Here’s the problem with going anywhere. It costs money. Not only does a trip come with built in expenses, it can also cost money in lost wages if you’re an employee that’s paid hourly. The trade off every person has to make at vacation time is whether the trip they’re planing is worth the expense. Sure, Australia might be cool, but not all of us want to drop close to 5 figures on a trip. Besides, a dingo might eat your baby.
The alternative is to take your holidays and stay home. I’m only going to lightly mention the topic of a staycation because every single blogger has wrote about one, and I try not to do that. It’s the low hanging fruit of the blog world, and I prefer to aim a little higher up. That’s where the good fruit is.
So anyhoo, let’s say you decide to take your vacation each year, for 40 years of your working life from when you’re 22 to 62. Hey, you’ve worked your hands to the bone slacking off by the water cooler or flirting with that cute blonde in accounting. You deserve that two weeks every year. Hell, you start a countdown a full month before vacation starts because you’re so excited. Like clockwork, you spend $5000 each year on an awesome vacation.

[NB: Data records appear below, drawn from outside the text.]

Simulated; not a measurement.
{"formula": "CeZnPN", "space_group": "R-3m", "property": "refractive index and optical absorption", "method": {"name": "r²SCAN by independent particles, moved to HSE06's gap, without excitons, local fields, phonons or spin–orbit coupling", "program": "dft", "known_error": "In our tests on 54 crystals with direct gaps over 1.2 eV, it missed the refractive index measured below the gap by 3% on average, while Abbe numbers were about a quarter too high, and absorption near the edge was often only half the measured."}, "notes": ["r²SCAN misplaces the f levels of Ce, so the transitions from or to them are unreliable.", "The onsets share the error of HSE06's gap. In our three tests on gaps that end in an empty f level, HSE06 without spin–orbit coupling lay 0 to 1.1 eV above the measured optical gap."], "values": {"refractive_index_at_long_wavelengths": 3.6, "electronic_permittivity": 13.0, "refractive_index_at_589_nm": 4.74, "refractive_index_at_589_nm_by_polarisation": {"across c": 4.46, "along c": 5.26}, "birefringence_at_long_wavelengths": 0.271, "birefringence_at_589_nm": 0.807, "abbe_number": null, "onset_of_direct_absorption_at_1_per_μm_eV": 1.42, "onset_above_band_gap_eV": 0.25, "onset_of_direct_absorption_at_10_per_μm_eV": 1.72, "direct_absorption_at_589_nm_per_μm": 37, "efficiency_of_an_ideal_solar_cell_0.5_μm_thick_by_direct_absorption_percent": 26.7}, "structure": {"cell": {"a": 3.938, "c": 30.756}, "sites": [["Ce", "6c", 0, 0, 0.1209], ["Zn", "6c", 0, 0, 0.3033], ["P", "6c", 0, 0, 0.386], ["N", "6c", 0, 0, 0.1948]], "relaxed_in": "r²SCAN", "starting_structure": "a calculated one, made by putting other elements into a structure from the Materials Project or the Crystallography Open Database and relaxing it with the learned potential PET-OMat"}, "ground_state": {"method": "r²SCAN", "program": "dft", "energy_above_hull_meV_per_atom": 0, "magnetic_order": "none"}, "notes_on_the_results": {"notes": ["Every transition is moved up by 0.57 eV, which makes the least direct gap 1.23 eV, as in HSE06. The band gap in HSE06 is 1.17 eV, and without phonons nothing is absorbed between the two.", "The transition across r²SCAN's least direct gap, at Γ, is forbidden or nearly so: its Kane energy 2|p|²/m is under 0.01 eV. The first transition at that point whose mean Kane energy is 1 eV or more lies 1.14 eV higher.", "The polarisations' onsets lie close together: their spread, from where one reaches 1 per μm to where all do, is 0.07 eV.", "Up to 8 eV, the mean ε₂, smoothed by 0.1 eV, has peaks of 19 at 2.4 eV and 13 at 5.6 eV.", "Light of 589 nm lies above the direct gap, so the index there is the real part of a complex one, which we haven't tested and which can change fast with the wavelength. The mean index doesn't rise from 656 nm to 486, where it is 4.70 and 3.21, so it has no Abbe number.", "Sunlight (AM1.5G) offers 41.5 mA/cm² above the band gap of 1.17 eV, of which a film 500 nm thick on a mirror, with no reflection at its front, absorbs 33.3 by direct transitions. With only the radiative loss of a perfect absorber with that gap, a film's efficiency would be 26.7%.", "The remaining notes are on the crystal's structure and ground state.", "At its size, the gap in r²SCAN is typically 20 to 40% too narrow, by our tests, and can be under half the real one."]}, "run_times": {"this_property": ["HSE06 single point with band energies (8 atoms, 121 k-points, bands at 4 k-points): 45 s on 16 vCPUs (AMD EPYC).", "r²SCAN single point with independent-particle optics (8 atoms, 338 k-points, 169-point k-mesh for the optics, 87 bands, k·p interpolation between the k-points): 33 s on 4 vCPUs (Intel Xeon).", "r²SCAN single point with independent-particle optics (8 atoms, 338 k-points, 1 k-point for the optics, 36 empty bands): 9 s on 4 vCPUs (AMD EPYC).", "Together these used 15 vCPU-minutes."]}}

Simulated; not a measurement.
{"formula": "Cr2Ru5Ir", "space_group": "Amm2", "property": "plasma frequency and Fermi velocity", "method": {"name": "r²SCAN", "program": "The DFT code and BoltzTraP2 26.3.1", "known_error": "In our tests on 28 metals, its plasma frequencies missed the measured ones by 13% in the median and were mostly too high, most of all in the magnets Fe and FeSn, at 1.7 and 2.6 times the measured."}, "notes": ["BoltzTraP2 interpolated the bands from 2112 irreducible k-points. The sums over the Fermi surface are at 300 K, without spin–orbit coupling. The plasma frequency is Drude's, unscreened. All electrons are taken to have one mean free path λ, which isn't calculated. Correlations that make electrons heavier are left out.", "These are the figures of the magnetic order that is given, and can change much with that order.", "The remaining notes are on the crystal's structure and ground state.", "r²SCAN puts the magnetic metals Cr, Fe and Co too low in energy beside many of their compounds, so one that has been made can seem unstable, most of all where that element is among its competing phases.", "r²SCAN can give a metal moments that are too large, or that the real one lacks, and can choose the wrong order."], "values": {"plasma_frequency_eV": 4.93, "rms_fermi_velocity_1e5_m_per_s": 4.76, "resistivity_times_mean_free_path_1e-16_ohm_m2": 11.1, "lowest_plasma_frequency_eV": 4.76, "highest_plasma_frequency_eV": 5.08, "resistivity_times_mean_free_path_along_best_axis_1e-16_ohm_m2": 10.1, "resistivity_times_mean_free_path_along_worst_axis_1e-16_ohm_m2": 11.8, "spin_polarisation_of_current_percent": 22}, "structure": {"cell": {"a": 4.272, "b": 5.395, "c": 9.356}, "sites": [["Cr", "2a", 0, 0, 0], ["Cr", "2b", 0.5, 0, 0.3337], ["Ru", "2a", 0, 0, 0.4998], ["Ru", "4d", 0, 0.247, 0.2512], ["Ru", "4e", 0.5, 0.2474, 0.0843], ["Ir", "2b", 0.5, 0, 0.8356]], "relaxed_in": "r²SCAN", "starting_structure": "a calculated one from the Open Quantum Materials Database"}, "ground_state": {"method": "r²SCAN", "program": "dft", "energy_above_hull_meV_per_atom": 30, "magnetic_order": "ferrimagnetic"}, "notes_on_the_results": {"notes": ["The plasma frequency is 5.08 eV along b, 4.94 along a and 4.76 along c, with a root mean square of 4.93.", "The resistivity times λ is 10.1 × 10⁻¹⁶ Ω m² along b, 11.5 along c and 11.8 along a, with a harmonic mean of 11.1.", "The mean plasma frequency is 3.84 eV for the majority spin and 3.09 eV for the minority spin, which add in squares. In these sums the two spins have 0.30 and 0.26 states per eV and atom, with root-mean-square velocities of 5.06 and 4.39 × 10⁵ m/s. With one relaxation time, the current's spin polarisation is 22%, in favour of the majority spin."]}, "run_times": {"this_property": ["r²SCAN single point with band energies, 11 runs (8 atoms, 864 k-points, spin-polarised): from 25 s (bands at 125 k-points) to 48 s (bands at 528 k-points) on 16 vCPUs, summing to 7.6 min.", "BoltzTraP2, band interpolation and Boltzmann transport, 4 runs (8 atoms, 21 bands): from 15 s (301 irreducible k-points) to 52 s (2,112 irreducible k-points) on 4 vCPUs (AMD EPYC), summing to 1.9 min.", "Together these used 2.2 vCPU-hours."]}}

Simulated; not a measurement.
{"formula": "Y3Mg3RhPtCu", "space_group": "P-6", "property": "surface energy and work function", "of": {"face": "(1 1 -2 0)", "terminations": ["half a plane of Mg, with 2 Y at 0.26 Å beneath it as cut", "half a plane of Mg, with 2 Mg at 1.00 Å beneath it as cut"]}, "method": {"name": "r²SCAN on a slab", "program": "dft", "known_error": "In our r²SCAN tests, work functions were 0.2 eV too low on average and up to 0.7 (37 faces of 16 crystals), and five elements' mean surface energies within 21% of measurement; compounds' are untested."}, "notes": ["The surface stress is rough: in our test on one face of a metal, it went from 0.8 to 1.9 N/m with the mesh and the thickness.", "The cut leaves half of one plane on each side, and a face that ends in a whole plane can have very different values.", "The slab's two sides differ, so its energy and stress are their means, and any pair of numbers is in the order of the terminations.", "The slab is bare and stoichiometric. A learned potential (PET-OMat) chose its cut and starting positions, from which r²SCAN relaxed it, with its middle held. A reconstruction may have been missed, and no other thickness was tried.", "The values leave out spin–orbit coupling."], "values": {"mean_surface_energy_J_per_m2": 1.18, "work_function_eV": [2.96, 3.3], "mean_tensile_surface_stress_averaged_over_directions_N_per_m": 1.4, "outer_atoms_move_out_from_slab_middle_A": [{"Mg": 0.03}, {"Mg": -0.1}]}, "structure": {"cell": {"a": 7.417, "c": 3.955}, "sites": [["Y", "3j", 0.0799, 0.3278, 0], ["Mg", "3k", 0.4234, 0.3344, 0.5], ["Rh", "1b", 0, 0, 0.5], ["Pt", "1d", "1/3", "2/3", 0.5], ["Cu", "1e", "2/3", "1/3", 0]], "relaxed_in": "r²SCAN", "starting_structure": "a calculated one from the Open Quantum Materials Database", "slab": {"atoms": 54, "thickness_A": 11.1, "surface_cell": {"a": 3.95, "b": 25.69, "gamma": 90.0}}}, "ground_state": {"method": "r²SCAN", "program": "dft", "energy_above_hull_meV_per_atom": 1, "magnetic_order": "none"}, "notes_on_the_results": {"notes": ["The cut breaks 21.6 Y–Mg (3.21 to 3.35 Å), 3.9 Y–Pt (3.01 Å), 3.9 Y–Rh (2.95 Å), 3.0 Mg–Pt (2.86 Å), 3.0 Mg–Rh (2.87 Å), 2.0 Mg–Cu (2.68 Å), 2.0 Mg–Mg (3.13 Å) and 2.0 Y–Cu (3.09 Å) bonds per nm², for the two new faces together.", "Another cut of this face gives 1.13 J/m², as the mean of its two sides."]}, "run_times": {"this_property": ["The learned potential PET-OMat, first guess at the structure, which DFT may not use (9 atoms): 8 s on 4 vCPUs (Intel Xeon).", "The learned potential PET-OMat, screening and relaxations of candidate slabs, 3 runs (at most 112 atoms): from 26 s (1 face) to 4.1 min (12 faces) on 16 vCPUs (AMD EPYC), summing to 5.3 min.", "r²SCAN relaxation in a fixed cell, 5 runs (cell with vacuum): from 28 s (27 atoms, 25 k-points, 5 steps) to 5.3 min (54 atoms, 20 k-points, 4 steps) on 16 vCPUs (Intel Xeon), summing to 9.4 min.", "r²SCAN single point, 10 runs: from 12 s (9 atoms, 1,088 k-points) to 2.6 min (54 atoms, 42 k-points, cell with vacuum) on 16 vCPUs (Intel Xeon), summing to 12 min.", "Together these used 7.0 vCPU-hours.", "These runs were for 5 cuts of its faces together."]}}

Let’s compare that imaginary person to another person, but this one is real. My Dad hates holidays. He hates sleeping in a bed that isn’t his. He hates driving in an unfamiliar place. He has never been on a plane and has no desire to ever do so. He has been to Saskatchewan and Alberta, and that’s it. Mock his attitude if you will, but the cost savings cannot be denied. Since he’s the frugal type, he takes that $5000 and puts it away, earning an 8% return over a 40 year time frame.
You can probably guess where I’m going with this one. At the end of 40 years, putting away $5000 per year and getting an 8% return on it will turn into a nest egg of $1.5 million. This calculation doesn’t take taxes into configuration or anything like that. It’s just simple math. That’s the cost of taking an annual vacation.
Travelers reading this post will be quick to jump on the cracks in my logic. What’s stopping a traveler from putting the money aside AND travelling? Well, nothing, I guess, but we both know the average person isn’t doing both. We all know morons who finance their trips to Vegas on their credit cards. It is possible to do both, and people are. It’s just unlikely.
The other argument travelers will have is the invaluable experience travelling gives you. And, to a degree, they’re right. I’ve stood at the edge of the Grand Canyon. I’ve watched my Toronto Blue Jays play live at home, even though they got beat pretty soundly by Texas. I’ve rode Space Mountain at Disneyland and I’ve golfed a course that the pros play on. (Torrey Pines in San Diego) Those experiences were awesome. But what’s better- a mind full of memories or financial stability? I bet the Wal-Mart greeter Leonard would lean pretty heavily toward stability.
The fact is, with household debt levels reaching record amounts in Canada, hardly anybody is saving money and taking a vacation. If you extend that logic, everybody who has credit card debt is borrowing to take that holiday and is paying a really crappy rate to do so. If you have credit card debt, you shouldn’t be spending money to go on a holiday. Period. How many people do this every year?
But you’re not doing that. You’re a little smarter than the average bear, which is why you’re here. The question remains- is your yearly vacation worth losing out on $1.5 million dollars? It takes on a whole new meaning when you look at it like that.
I think if you’re young, and putting away 10% of your income, go ahead and take the trip, assuming it’s paid for from additional savings. That way there’s a nice mix of responsibility and fun. You worked hard at saving money, so the trip is a way to reward yourself. Go out and see the world.
And if you don’t achieve the financial goal that every young person should be striving for? Google probably has lots of fun ideas of things to do on a staycation, courtesy of the PF blogosphere.